George Will has a fine column in today’s Washington Post making (explicitly and implicitly) what I consider to be the four of the most trenchant free-market arguments against the rescue plan. They are: (1) the bailouts the federal government has already tried (from Bear Stearns onward) in this situation haven’t averted the current crisis, (2) as a matter of constitutional law, the bailout plan proposed by Secretary Paulson gives the Executive too much discretion, (3) as a practical matter, the Treasury Department could not make all the many, many decisions of the bailout plan with anything like the efficiency we expect from our decentralized, free-market credit system, and (4) a more general objection that the plan would, at least temporarily, greatly expand government control over the “commanding heights” in our economy (our credit markets), a quasi-socialist move.
All these objections have considerable merit.

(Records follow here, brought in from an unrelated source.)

Lattice="15.3748 0 0 0 15.3748 0 0 0 32.5" pbc="T T F"
H 1.133 1.922 6
H 2.711 1.922 6
H 4.977 1.922 6
H 6.554 1.922 6
H 8.82 1.922 6
H 10.398 1.922 6
H 12.664 1.922 6
H 14.242 1.922 6
H 1.133 5.766 6
H 2.711 5.766 6
H 4.977 5.766 6
H 6.554 5.766 6
H 8.82 5.766 6
H 10.398 5.766 6
H 12.664 5.766 6
H 14.242 5.766 6
H 1.133 9.609 6
H 2.711 9.609 6
H 4.977 9.609 6
H 6.554 9.609 6
H 8.82 9.609 6
H 10.398 9.609 6
H 12.664 9.609 6
H 14.242 9.609 6
H 1.133 13.453 6
H 2.711 13.453 6
H 4.977 13.453 6
H 6.554 13.453 6
H 8.82 13.453 6
H 10.398 13.453 6
H 12.664 13.453 6
H 14.242 13.453 6
Si 0 1.922 6.968
Si 3.844 1.922 6.968
Si 7.687 1.922 6.968
Si 11.531 1.922 6.968
Si 0 5.766 6.968
Si 3.844 5.766 6.968
Si 7.687 5.766 6.968
Si 11.531 5.766 6.968
Si 0 9.609 6.968
Si 3.844 9.609 6.968
Si 7.687 9.609 6.968
Si 11.531 9.609 6.968
Si 0 13.453 6.968
Si 3.844 13.453 6.968
Si 7.687 13.453 6.968
Si 11.531 13.453 6.968
Si 0 0 8.327
Si 3.844 0 8.327
Si 7.687 0 8.327
Si 11.531 0 8.327
Si 0 3.844 8.327
Si 3.844 3.844 8.327
Si 7.687 3.844 8.327
Si 11.531 3.844 8.327
Si 0 7.687 8.327
Si 3.844 7.687 8.327
Si 7.687 7.687 8.327
Si 11.531 7.687 8.327
Si 0 11.531 8.327
Si 3.844 11.531 8.327
Si 7.687 11.531 8.327
Si 11.531 11.531 8.327
Si 1.922 0 9.681
Si 5.766 0 9.685
Si 9.609 0 9.68
Si 13.453 0 9.686
Si 1.922 3.841 9.681
Si 5.772 3.844 9.692
Si 9.603 3.844 9.687
Si 13.453 3.841 9.686
Si 1.922 7.688 9.681
Si 5.766 7.688 9.681
Si 9.609 7.687 9.676
Si 13.453 7.687 9.686
Si 1.922 11.534 9.681
Si 5.771 11.531 9.692
Si 9.603 11.53 9.687
Si 13.453 11.534 9.686
Si 1.921 1.921 11.038
Si 5.763 1.921 11.048
Si 9.612 1.921 11.039
Si 13.454 1.921 11.046
Si 1.918 5.765 11.033
Si 9.619 5.779 11.043
Si 13.457 5.764 11.042
Si 1.917 9.61 11.034
Si 9.619 9.596 11.044
Si 13.457 9.61 11.042
Si 1.92 13.454 11.037
Si 5.763 13.454 11.048
Si 9.612 13.454 11.039
Si 13.454 13.454 11.046
Si 5.755 5.779 11.052
Si 5.755 9.596 11.052
Si 0.005 1.921 12.401
Si 3.836 1.919 12.4
Si 7.693 1.928 12.395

Though the bailouts the federal government has committed to so far may well (as Secretary Paulson claimed yesterday) have staved off a real financial collapse up to this point, they haven’t prevented the current crisis. On the legally of the proposed plan, under Supreme Court precedent as it currently stands the Treasury’s bailout plan is probably on pretty solid ground; the non-delegation doctrine (which prohibits Congress from just giving the Executive completely unfettered discretion over a subject) still has some bite, but not much. However, were it tested by the “true meaning” of the Constitution, with a narrower reading of Congress’s delegation abilities, I agree that the Treasury's plan might well not pass muster. Furthermore, though Secretary Paulson and those experts charged with deciding which securities get purchased and at what price are undoubtedly financial wizards, centralized governmental decision-making is by nature considerably less efficient than markets in allocating economic resources. Finally, a $700 billion plan to enlarge (even temporarily) the federal government’s role in markets that hold a vital place in the American capitalist scheme should always raise very important economic and philosophical questions about the role of government. All in all, the Treasury's bailout proposal is a bad option indeed.

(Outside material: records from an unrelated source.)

Relaxed structures from a DFT study of the reaction O-SiMe2(NMe2)* + OH → O-SiMe(NMe2)(OH)* + Me (ligand's substitution by a radical; following O-H* + SiMe2(NMe2)2 → O-SiMe2(NMe2)* + HNMe2; the grafted Si is bonded to one O of the surface) on α-cristobalite SiO2(101) with 4.9 single silanols per nm²

They can include metastable forms and reference structures, such as a clean host or a free molecule. Learned potentials proposed many of the starting structures, and made any amorphous part.

A slab (C4H28NO65Si33, net moment 1 μB), relaxed in r2SCAN+rVV10 with the first 40 atoms held:
131
Lattice="12.8567 0 0 -2.0524 12.6918 0 0 0 25" pbc="T T F"
H 7.08 2.814 6
H 3.353 5.987 6
H -0.375 9.16 6
H 8.755 12.333 6
H 1.73 0.184 6.474
H 10.859 3.357 6.474
H 7.132 6.53 6.474
H 3.405 9.703 6.474
O 5.86 1.102 7.332
O 2.133 4.275 7.332
O 11.262 7.448 7.332
O 7.535 10.621 7.332
Si 6.589 2.542 7.355
Si 2.862 5.715 7.355
Si -0.866 8.888 7.355
Si 8.264 12.061 7.355
Si 2.254 0.295 7.843
O 9.267 0.518 7.774
Si 11.383 3.467 7.843
O 5.539 3.691 7.774
Si 7.656 6.64 7.843
O 1.812 6.864 7.774
Si 3.929 9.813 7.843
O 10.941 10.037 7.774
O 0 2.816 7.898
O 9.129 5.989 7.898
O 5.402 9.162 7.898
O 1.675 12.335 7.898
Si 5.232 0.017 8.345
O 2.383 1.84 8.29
Si 1.505 3.19 8.345
O 11.512 5.013 8.29
Si 10.634 6.363 8.345
O 7.785 8.186 8.29
Si 6.907 9.536 8.345
O 4.058 11.358 8.29
O 7.806 2.577 8.414
O 4.078 5.75 8.414
O 0.351 8.923 8.414
O 9.481 12.096 8.414
Si 9.109 1.724 8.845
Si 1.641 8.063 8.846
O 10.409 2.68 8.861
Si 5.377 4.89 8.853
O 6.677 5.851 8.863
O 2.954 9.01 8.868
Si 10.784 11.237 8.854
O -0.773 12.195 8.864
O 5.274 0.635 9.834
O 1.563 3.847 9.815
O 10.648 7.032 9.816
O 6.88 10.125 9.851
O 8.958 1.151 10.345
O 5.21 4.283 10.341
O 1.346 7.483 10.32
O 10.62 10.667 10.36
O 0.182 2.121 11.201
O 9.218 5.379 11.231
Si 4.664 0.372 11.3
Si 0.921 3.558 11.258
Si 10.029 6.777 11.279
O 1.896 11.616 11.322
Si 6.316 9.958 11.355
O 5.544 8.554 11.527
O 3.599 1.544 11.633
O -0.137 4.72 11.616
O 9.027 7.972 11.701
O 5.33 11.191 11.704
Si 9.496 1.408 11.85
O 3.429 6.931 11.773
Si 1.963 7.599 11.809
Si 5.712 4.488 11.869
Si -1.681 10.858 11.874
O 10.954 0.761 12.09
O 7.196 3.887 12.094
O -0.211 10.231 12.064
O 9.63 2.977 12.199
O 5.811 6.049 12.245
Si 12.504 1.106 12.35
O 2.137 9.141 12.259
O -1.57 12.421 12.268
O 5.84 0.479 12.409
O 2.086 3.578 12.382
Si 8.729 4.311 12.351
O 11.224 6.76 12.369
Si 4.865 7.356 12.392
O 7.568 10.064 12.378
Si 1.34 10.538 12.407
Si 3.395 2.701 12.747
Si -0.34 5.865 12.744
O 8.448 0.687 12.835
O 4.684 3.672 12.823
O 0.97 6.811 12.823
Si 8.838 9.155 12.788
Si 5.139 12.37 12.798
O 10.151 10.09 12.863
O -0.144 1.81 13.809
O 8.931 4.975 13.826
O 4.608 7.725 13.927
O 1.538 11.148 13.894
H 0.761 1.779 14.15
O 3.048 2.006 14.184
H 9.839 4.963 14.16
O -0.712 5.164 14.168
H 3.436 1.139 14.347
H -0.376 4.271 14.308
O 8.48 8.559 14.266
O 4.986 11.782 14.275
H 8.623 7.618 14.413
H 5.152 8.354 14.443
H 6.244 2.372 14.46
H 2.263 10.808 14.469
H 6.783 9.462 15.186
H 7.847 2 15.341
C 6.866 2.45 15.339
O 5.84 9.5 15.405
Si 5.052 10.926 15.645
N 3.406 10.533 16.026
H 3.535 8.43 16.052
H 6.556 3.078 16.16
H 2.97 12.589 16.255
H 1.958 9.09 16.484
C 3.037 9.233 16.589
H 1.615 11.499 16.574
H 6.946 12.135 16.628
C 2.694 11.628 16.697
C 5.921 11.917 16.938
H 7.475 0.18 17.112
H 3.284 9.159 17.657
H 2.914 11.669 17.772
H 5.966 11.374 17.884

A slab (C3H25NO65Si33), relaxed in r2SCAN+rVV10 with the first 40 atoms held:
127
Lattice="12.8567 0 0 -2.0524 12.6918 0 0 0 25" pbc="T T F"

But with all that said, Congress should still pass it. The only realistic alternative to doing so is doing nothing (or passing a plan that is so limited in scope that it amounts to nothing). If it becomes clear that there won’t be a bailout, the credit markets could move from a state of fragility to a state of collapse. If that happens, we’re not just talking about a recession, at least not of the kind America has experienced in the modern economic age. We’re talking about a quasi-depression. And, aside from the short-term human trauma that would cause, measures that federal and state governments would impose to deal with the downturn would likely dwarf the intrusiveness and the expense of the current bailout proposal.
Situations where one must choose between two bad choices are never desirable, but actually making the choice is often simple: you choose the least-worst alternative and deal with the consequences as best you can. Congress must now do the same.
Update: Changed the title to make it more reflective of the content of the post.